Browser cookies are the black helicopters of the Internet age. Everyone seems to believe they’re only used for a secret, evil purpose.
Ghostery is a free browser add-on that exposes who is tracking your behavior and allows you to block them. It is available for Firefox, Safari, Google Chrome, Opera, Internet Explorer and Apple iOS. That’s right – you can use it on your iPhone.
When setting up the add-0n, it’s easiest to go with a broad brush by blocking all third-party extensions and cookies. It doesn’t seem to do any harm (depending on your definition of harm).
For example, it blocks almost all the social media sharing buttons you see on web content. So if you use them a lot to “Like” pages, tweet stories and add to social bookmarking services, you’re going to miss them. But it’s easy enough to allow the functions you want by clicking on the ghost icon at the bottom of your browser. That will bring up an info box that tells you what is blocked and lets you unblock it. You can also click through to get information on the service that is tracking your behavior.
That window also lets you temporarily turn off the blocking. Once you do that, Ghostery still identifies the trackers and gives you the same information.
One of the benefits seems to be increased browser speed. Sometimes the blocking takes time but overall pages load faster without the third-party extensions.
Another casualty is advertising. Some ads are blocked. Sometimes the space is there but no ad can be seen. Annoying pop-over ads still appear but don’t show any advertisement. I still have to close out the ad space to continue reading.

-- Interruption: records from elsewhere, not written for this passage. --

[MACE-MPA-0 (machine-learned potential)] Ir6PtNi (P-6m2): lowest optical phonon at the zone centre (negative if imaginary) = 72.13 cm⁻¹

| Compound | Space group | Method | Formation energy [eV per atom] |
|---|---|---|---|
| MnGa2Si3 | Pbcn | r²SCAN | 0.02 |
| Ir₂SiO₆ | P4̄2₁m | r²SCAN | -1.55 |
| Nb₂Fe | P4₂/mnm | GGA-PBEsol | -0.05 |
| ZrMnAu₂ | P6₃/mmc | r²SCAN | -0.44 |
| Mn₂Co₁₂P₇ | P2₁/m | r²SCAN | -0.51 |
| Ti6CuGa | P4/mmm | r²SCAN | -0.20 |
| GaSn₂Sb | I4̄2m | r2SCAN+rVV10 | -0.08 |
| Cu₅AlO₄ | R3̄m | r²SCAN | -1.14 |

| Compound | Space group | Theory | Remark | Result | observed |
|---|---|---|---|---|---|
| Cd2SiO4 | I4/mmm | PBEsol | without LO-TO splitting | highest zone-center phonon frequency 791 cm-1 | - |
| CuZr2N | R-3m, no. 166 | r2SCAN | - | density of states within about 0.2 eV of the Fermi level 0.374 states/eV per atom; mean Fermi velocity 4.195 10⁵ m/s; Drude plasma energy (mean over directions) 3.594 eV; Drude plasma energy (in the basal plane) 3.670 eV; Drude plasma energy (along c) 3.438 eV; resistivity times mean free path, ρλ (mean over directions) 17.87 10⁻¹⁶ Ω m² | - |
| NiMgGe | P4/nmm | SG4 | - | density of states within about 0.2 eV of the Fermi level 0.581 states/eV per atom | - |
| chalcopyrite AgInTe2 | - | r2SCAN | without LO-TO splitting | highest zone-center phonon frequency 164 cm-1 | highest zone-centre phonon 168 cm⁻¹ (far-infrared reflectivity) |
compound	space group	method	remark	result
Ni2N	P42/mnm	OFR2	-	density of electronic states g(E) within roughly 0.2 eV on either side of the Fermi level 1.079 states/eV per atom
scandium gallium aluminum nitride Sc<sub>3</sub>Ga<sub>2</sub>Al<sub>2</sub>N<sub>7</sub>	R3m	PET-OMat-S (machine-learned potential)	-	V/N 10.1 A^3/atom
zirconium platinum sulfide ZrPt<sub>2</sub>S<sub>6</sub>	C2/m	vdW-DF-cx	-	direction-averaged hole mass m<sub>h</sub> (harmonic mean) 1.947 m_e
nickel vanadium antimonide NiVSb<sub>2</sub>	P6<sub>3</sub>/mmc	GGA-PBEsol	-	B<sub>0</sub> 126 GPa
iron rhodium silicide Fe<sub>2</sub>Rh<sub>5</sub>Si	Pbam	SOGGA	-	density of electronic states g(E) within roughly 0.4 eV on either side of the Fermi level 0.944 states/eV per atom; electron spin polarization in an energy window around E<sub>F</sub> -5.67 %; largest atomic spin magnetic moment 3.090 Bohr magnetons
Mg<sub>4</sub>GaPb intermetallic	Fd-3m	BEEF-vdW	doubtful: it includes the strain energy of another functional's geometry	relative energy E<sub>rel</sub> (reference: P4/mmm ordering) -0.825 meV atom⁻¹
sodium tantalum oxide NaTaO<sub>2</sub>	P6<sub>3</sub>/mmc	GGA-PBEsol	-	wavenumber of the lowest-lying optical phonon at the Brillouin zone centre (negative if imaginary) 58.18 cm^-1; direction-averaged optical dielectric constant 7.383; directionally averaged long-wavelength refractive index 2.717
SnSc<sub>2</sub>Se<sub>2</sub>Te<sub>2</sub>	P1	SevenNet-0+D3(BJ) (machine-learned potential)	-	transverse acoustic velocity v<sub>T</sub> in polycrystalline form 1.733 km/s; Debye temperature from elastic constants 192.1 K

Computed values

RhTe (space group P63mc) | PET-OMAD-S (machine-learned potential) | B0: 75 GPa
AgSe (space group C2/c) | PW91 (remark: doubtful: it relaxed to a cell whose proportions differ from the given one's by over 8%) | DOS within ~0.4 eV of EF: 0.396 states/eV per atom
Pd2NiCd (space group Pmm2), spins alternating (001) planes | LDA | calculated band-gap energy: 0.00 eV
Ir2Au2Ga3Si3 (space group Pm), on the lattice of Ir2Au2Ga3Al3 | r2SCAN | calculated band-gap energy: 0.00 eV
ordered Ge0.25Si0.75O2 (space group Cmmm) | RPBE | lowest zone-centre optic mode frequency (negative when imaginary): 180.3 cm^-1
Co (space group Fm-3m) | PET-OMat-S (machine-learned potential) | B0: 169 GPa; vs observed: bulk modulus 182 GPa (300 K)
wurtzite GaN (space group P63mc), +0.5% uniaxial strain along [11-20] | Stillinger-Weber (force field) | elastic strain energy: 0.251 meV/atom | σ (uniaxial, tension positive): 1.408 GPa
ordered Cd0.5Zn0.5Se (space group P3m1) | PBEsol | elastic stiffness constant C33: 105.8 GPa | elastic stiffness constant C44: 16.78 GPa
SnSiO4 (space group P2) | AM05 (remark: doubtful: it includes the strain energy of another functional's geometry) | ΔHf: -1.87 eV/atom
lonsdaleite Si | GW (G₀W₀@LDA) | calculated band-gap energy: 1.05 eV; vs observed: optical gap 1.2 eV (4H, single crystal)
La4CuAlO8 (space group C2/m), +1.2% biaxial strain in the (010) plane | MACE-MPA-0 (machine-learned potential) | volume per atom: 14.1 A^3/atom
ordered W0.25Mo0.75S2 (space group P-6m2) | PBE+D3(BJ) | volume per atom: 17.3 A^3/atom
Crystal & Space group & Case & Method & Cell volume per atom [Å³/atom] & expt. \\
\hline
TiTaNb2Mo4 & R-3m, rhombohedral & - & PET-MAD-S 1.6 (machine-learned potential) & 17 & - \\
MgScNO & P4/mmm, tetragonal & at 3 GPa & r2SCAN & 10 & - \\
CaGa2SiN4 & I-42m, tetragonal & - & r2SCAN & 12 & - \\
tetragonal zircon BiVO4 & I41/amd & - & MACE-MPA-0 (machine-learned potential) & 15 & volume 14.63 Å³/atom (diffraction) \\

Other than that, I don’t seem to be missing any functionality, except my online banking site seems to be glitchy while Ghostery is blocking trackers. Pausing the blocks lets me do what I need to do though.
I see two problems for publishers though:
First, Ghostery can block your analytics – Google Analytics and Omniture for example. That means your stats could take a hit even if you’re only tracking traffic to pages not who is reading them.
Second, if you run a metered paywall – a limit to the number of pages that can be viewed for free – Ghostery can let readers bypass those limits since they rely on information in cookies. But it doesn’t break down paywalls that protect certain pages.
I don’t need a tin foil hat anymore. The add-on makes me feel invisible to all kinds of tracking. Since not all of it is evil, I have the ability to accept the services that I want to use. It’s easy to use and worth the time to install.